> [TEXT FOR ANALYSIS]
Influential scholar Hirsch, author of The Knowledge Deficit, asserts that a carefully planned curriculum that imparts communal knowledge is essential in achieving one of the most fundamental aims and objectives of education: preparing students for lifelong success. Hirsch examines historical and contemporary evidence from the United States and other nations, including France, and affirms that a knowledge-based approach has improved both achievement and equity in schools where it has been instituted.
In contrast, educational change of the past several decades in the United States has endorsed a skills-based approach, founded on, Hirsch points out, many incorrect assumptions about child development and how children learn. He recommends new policies that are better aligned with our current understanding of neuroscience, developmental psychology, and social science.
The book focuses on six persistent problems that merit the attention of contemporary education reform: the over-testing of students in the name of educational accountability; the scapegoating of teachers; the fadeout of preschool gains; the narrowing of the curriculum to crowd out history, geography, science, literature, and the arts; the achievement gap between demographic groups; and the reliance on standards, such as the Common Core State Standards, that are not linked to a rigorous curriculum.

> [TASK SET]
**1.** List the six persistent problems that, according to the text about Hirsch's book, merit the attention of contemporary education reform.
**2.** Use the text about Hirsch's book to answer these:
(a) Which country besides the United States is named as a source of the evidence Hirsch examines?
(b) What kind of approach has educational change of the past several decades in the United States endorsed?
(c) With our current understanding of which three fields should the new policies Hirsch recommends be better aligned?

> [DATA SUPPLIED]
Estimates, from a fitted model

Columns: ML-estimated static dielectric constant; ML-estimated volume per atom V₀ [Å³/atom]; ML-estimated bulk modulus [GPa]; ML-estimated heat of formation [eV atom⁻¹]; ML-estimated thermal conductivity [W/(m K)]
Bi0.26Y0.74VO4: 18.4 13.49 130 -2.84 3.0
NiGa1.9Al0.1O4: 10.2 10.11 200 -2.04 5.1
LiGeAsO4: 7.6 13.25 40 -1.89 2.5
Ba1.98Sr0.02DyNbCe0.018O6.04: 41.0 15.13 150 -3.42 2.7
Ba2B5BrO9 (Pnn2, No. 34): 7.7 13.46 59 -2.88 2.0
LiV2GaO7: 11.2 12.01 68 -2.34 2.5
CuBa5Ge2Se3S13: 9.9 26.8 32 -1.26 0.76
TeP2: 16.2 24.8 27 -0.05 5.6
Lu3SbCl12: 7.1 29.2 19 -2.05 0.80
NiBa2Ge2O7: 9.0 16.06 90 -2.40 2.6
SiTe3As: 41.4 29.5 32 -0.11 1.0
VLi6O5Cl: 6.9 11.55 55 -2.34 3.1
H2WCl2O3: 6.3 15.83 18 -1.35 1.8
SrSiS3: 9.5 23.8 38 -1.58 1.2
Bi11.2B0.8TiO20: 50 15.25 71 -1.54 1.0
Pb0.61Sn0.39Te: 461 32.5 41 -0.34 1.8
Pb0.84Sn0.16Te: 438 32.9 41 -0.36 1.6
FeMoSeO6: 12.5 13.31 60 -1.51 2.3
Ba2Mg0.81Zn0.19WO6: 19.1 13.37 130 -2.97 3.2
NaBr0.95Cl0.05: 6.2 26.6 21 -1.88 2.1
ZnVNaO4: 8.1 13.36 61 -2.24 2.3
Ru2AgK4Br13: 9.2 30.8 16 -1.07 0.49
K0.01Cs0.99Cl: 6.9 35.6 18 -2.31 0.8
GeSn0.05Mn0.95O3: 11.5 11.72 140 -2.03 4.0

Estimates from a network trained on simulations.

We ran ML-r2SCAN+rVV10 on Cr(110) on SnO2(100) (rutile structure) (remark: this method failed a lab check) and found that its work of separation W_sep is 3.6 J m⁻².
When the interface between Au(001) and NbB(010) is calculated with ML-r2SCAN+rVV10 (remark: this method failed a lab check), the work of separation W_sep is 3.7 J m⁻².
We ran ML-r2SCAN+rVV10 on Tl(0001) on MoN-ended MoN(11−20) (δ-MoN structure) (remark: this method failed a lab check) and found that its work of separation W_sep is 1.6 J m⁻².
We ran ML-r2SCAN+rVV10 on Cu3Au(111) on WB(110) (α-MoB structure) (remark: this method failed a lab check) and found that its work of separation W_sep is 3.0 J m⁻².
When the interface between Ir(111) and MoN(0001) is calculated with ML-r2SCAN+rVV10 (remark: this method failed a lab check), the work of separation W_sep is 3.3 J m⁻².
When the interface between Ga(010) and OsB₂(110) is calculated with ML-r2SCAN+rVV10 (remark: this method failed a lab check), the work of separation W_sep is 2.6 J m⁻².
We ran ML-r2SCAN+rVV10 on the interface between Sb(0001) and Ti-terminated Ti₂AlC(0001) (remark: this method failed a lab check) and found that its work of separation W_sep is 2.2 J m⁻².
We ran ML-r2SCAN+rVV10 on the interface between Ta(110) and SrMoO₄(112) (remark: this method failed a lab check) and found that its work of separation W_sep is 1.9 J m⁻².
We ran ML-r2SCAN+rVV10 on the interface between Ni(111) and Ti-terminated Ti₂AlN(0001) (remark: this method failed a lab check) and found that its work of separation W_sep is 5.6 J m⁻².
When the interface between Cu₃Au(111) and CaF₂(111) is calculated with ML-r2SCAN+rVV10 (remark: this method failed a lab check), the work of separation W_sep is 0.4 J m⁻².
We ran ML-r2SCAN+rVV10 on the interface between Ce(001) and Hf-terminated SrHfO₃(010) (remark: this method failed a lab check) and found that its work of separation W_sep is 1.8 J m⁻².
When the interface between Ce(111) and MgO(110) is calculated with ML-r2SCAN+rVV10 (remark: this method failed a lab check), the work of separation W_sep is 2.2 J m⁻².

> [EXPECTED RESULTS]
**1.**
- the over-testing of students in the name of educational accountability
- the scapegoating of teachers
- the fadeout of preschool gains
- the narrowing of the curriculum to crowd out history, geography, science, literature, and the arts
- the achievement gap between demographic groups
- the reliance on standards, such as the Common Core State Standards, that are not linked to a rigorous curriculum

**2.**
(a) France
(b) A skills-based approach
(c) Neuroscience, developmental psychology, and social science